The date of the meeting, October 15, fell shortly before the November elections. Therefore, it is probable Truman also hoped a public showing of solidarity between himself and the Far East commander might bolster his administration's stature and help the Democratic cause in the elections.

Many persons in the State Department were opposed to the meeting, and Dean Acheson, who declined to go, summed up his objections as follows: “While General MacArthur had many of the attributes of a foreign sovereign . . . it did not seem wise to recognize him as one.”

Truman made it plain he would go to MacArthur. He at first considered meeting MacArthur in Korea, but security considerations made this impossible. Then he chose Hawaii, but at the suggestion of Secretary of Defense Marshall, the meeting place was shifted to Wake Island, a tiny U.S.-owned atoll 2,300 miles west of Honolulu and 2,000 miles southeast of Tokyo. The idea was to keep MacArthur from having to travel far while offensive operations against North Korea were at a high pitch.

At first, Truman wanted all the Joint Chiefs to accompany him, but they objected on the grounds it would be inadvisable for them all to be absent at once (Bradley said they also didn't want to go). Bradley volunteered to represent all the Chiefs. Others in the group included Dean Rusk, assistant secretary of state; W. Averell Harriman, special assistant to the President; Frank Pace, secretary of the army; Philip C. Jessup, ambassador-at-large; John J. Muccio, U.S. ambassador to South Korea (flown in by MacArthur), and Admiral Arthur W. Radford, Pacific Fleet commander.

MacArthur arrived before Truman's aircraft, the Independence, set down, and the General was at the foot of the ramp when the President came down it. It was their first meeting (and it was to be their last), and it was cordial. Truman and MacArthur climbed into a battered old car and drove off to an hour's private conference at a Quonset hut beside the beach.
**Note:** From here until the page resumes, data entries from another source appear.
Estimates from a network trained on simulations for materials that may not exist (not first-principles results).

We ran ML-r²SCAN+rVV10 on Fm-3m Pt(111) on R3m KBrO3(11-20) (remark: this method failed a lab check) and found that its separation work is 0.71 J m⁻².
We ran ML-r²SCAN+rVV10 on the cubic Mo$_3$Ga(110)/cubic silicon(100) interface, fit 4 (remark: this method failed a lab check) and found that its separation work is 4.34 J m⁻².
We ran ML-r²SCAN+rVV10 on I-42d AgGaSe2(110) on P63/mmc Cr2AlC(0001) (remark: this method failed a lab check) and found that its separation work is 2.74 J m⁻².
When the trigonal zirconium diselenide (0001)/hexagonal silicon nitride (0001) interface is calculated with ML-r²SCAN+rVV10 (remark: this method failed a lab check), the separation work is 0.62 J m⁻².
We ran ML-r²SCAN+rVV10 on the hexagonal chromium antimonide (0001)/fcc gold(111) interface (remark: this method failed a lab check) and found that its separation work is 2.54 J m⁻².
We ran ML-r²SCAN+rVV10 on the half-Heusler LiAlGe(100)/monoclinic Ni$_3$Sn$_4$(001) interface (remark: this method failed a lab check) and found that its separation work is 1.84 J m⁻².
We ran ML-r²SCAN+rVV10 on the trigonal CaO$_2$H$_2$(0001)/tetragonal tellurium dioxide (110) interface (remark: this method failed a lab check) and found that its separation work is 0.50 J m⁻².
When the monoclinic Ga$_4$GeO$_8$(20-1)/hexagonal tungsten diboride (0001) interface, fit 2 is calculated with ML-r²SCAN+rVV10 (remark: this method failed a lab check), the separation work is 2.38 J m⁻².
We ran ML-r²SCAN+rVV10 on I41/amd Sn(100) on Fm-3m ThO2(111) (remark: this method failed a lab check) and found that its separation work is 0.53 J m⁻².
We ran ML-r²SCAN+rVV10 on R-3 MnTiO3(01-12) on I-42m Cu2CdSnS4(001) (remark: this method failed a lab check) and found that its separation work is 0.78 J m⁻².
When P63/mmc AuSn(0001) on P63/m Si3N4(0001) is calculated with ML-r²SCAN+rVV10 (remark: this method failed a lab check), the separation work is 1.88 J m⁻².
When the fluorite-type mercuric fluoride (100)/tetragonal AlGaAs$_2$(001) [zincblende (100)] interface, fit 3 is calculated with ML-r²SCAN+rVV10 (remark: this method failed a lab check), the separation work is 2.45 J m⁻².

According to the President's account, they discussed the situation in Korea and Japan, and MacArthur gave assurances the Korean conflict was won and Chinese intervention unlikely.

The President and the General then moved to another building for a larger conference with military and diplomatic advisors. There was no official transcript of this meeting, but Bradley reported at least seven persons took notes, including Bradley himself. However, a controversy developed later about shorthand recordings taken by Vernice Anderson, Jessup's secretary, who listened to the meeting from an adjacent room.